BETWEEN THE SPACES
Jewish Museum, 9-14, Lindenstraße, Kreuzberg, Friedrichshain-Kreuzberg, Berlin, 10969, Germany
What is the Experience of Augmented Space in Memorial Museums?
This research inquires the impact of display technology progressively integrated into space. It is observed that we are increasingly dwelling in an augmented space which in Manovich’s definition, means physical space that is superimposed with dynamically changing information. We are disassociated from the living space and transposed to another space and time. This research identifies two approaches that enable a mediation of space by technology and by experience.

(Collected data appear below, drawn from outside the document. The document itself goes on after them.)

# Estimates from a network trained on simulations for real and hypothetical materials (not first-principles results)

When P63/mmc Cr2AlC(0001) on R-3m RbSmO2(0001) is calculated with ML-r²SCAN+rVV10 with HSE06 band edges (remark: this method failed a lab check; 4f levels left out), the φBn is 4.19 eV.

When the interface of In0.375Ga0.625As0.375Sb0.625 with In0.75Al0.25As0.875Sb0.125, pseudomorphic on GaSb(110) is calculated with ML-HSE06 + SOC (remark: this method failed a lab check), the VBM of In0.375Ga0.625As0.375Sb0.625 relative to In0.75Al0.25As0.875Sb0.125 is 0.41 eV.

We ran ML-HSE06 hybrid DFT on HfTeS3 in R3m and found that its estimated VBM–CBM gap is 0.94 eV.

We ran ML-r2SCAN meta-GGA on a neutral vacancy on the chromium sublattice in MgCr3C in #221 (Cr-rich) and found that its defect formation enthalpy ΔHf is 1.40 eV.

We ran ML-r²SCAN and r²SCAN+rVV10 on Mg2In2S5 in #164 and found that its optical permittivity ε_opt is 5.23.

We ran an ML model of a dielectric-dependent hybrid + SOC on KTaO3/Sr0.5Pb0.5ZrO3 on KTaO3(001) (remark: this method failed a lab check) and found that its CBM of Sr0.5Pb0.5ZrO3 relative to KTaO3 is 1.38 eV.

We ran ML-r²SCAN+rVV10 on (La0.66Al0.34)2O3 glass (remark: a learned potential made the glass) and found that its density ρ is 5.43 g/cc.

We ran ML-r2SCAN meta-GGA on FrSrF3 in #221 (remark: without LO-TO splitting) and found that its highest-frequency Γ mode without LO–TO splitting is 323 cm-1.

When the interface of InP1−xSbx (x = 0.375) with InSb, pseudomorphic on In0.875Al0.125Sb(001) is calculated with ML-HSE06 + SOC (remark: this method failed a lab check), the VBM of InP0.625Sb0.375 relative to InSb is -0.15 eV.

We ran ML-GW (G₀W₀@r²SCAN) on FeSbS2F2 in #15 and found that its estimated VBM–CBM gap is 1.36 eV.

When Ca2MnIr3P4 in #115 is calculated with ML-r2SCAN meta-GGA, the bulk modulus is 141 GPa.

We ran ML-r²SCAN+rVV10 on Ca3Y4SnS4O6 in #194 (temperature: 300) and found that its κL (avg., isotopically pure, 300 K, r2SCAN-BTE) is 3.19 W/m-K.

It examines the experience of augmented space in the context of memorial museums and, as case studies, analyses two museums designed by Daniel Libeskind - the Jewish Museum Berlin as the technology-focused approach and the Imperial War Museum North as the experience-focused approach. This research contains three parts. Part 1 is Literature Review that examines augmented space from a technological viewpoint with Parry and Sawyer’s theory as well as from an experiential viewpoint with Manovich’s theory. Part 1 also studies experience with architectural theories by Pallasmaa, Cullen, Rasmussen and Zumthor and defines experience in augmented space in bodily, sensory and mental aspects for further investigation. Part 2 is Methodology that consolidates theories into an analysing framework for case studies with themes of ‘spatial organisation’, ‘atmosphere’ and ‘lived’. Part 3 is Case Studies that evaluates experience of augmented space and assesses its emotional impact based on the three themes. This research concludes that time in augmented space by the technology-focused approach is not valued as much as in the experience-focused approach. Technology increasingly embedded to space denies space to be transcended into Pallasmaa’s notion of lived experience and our sense of being in the world.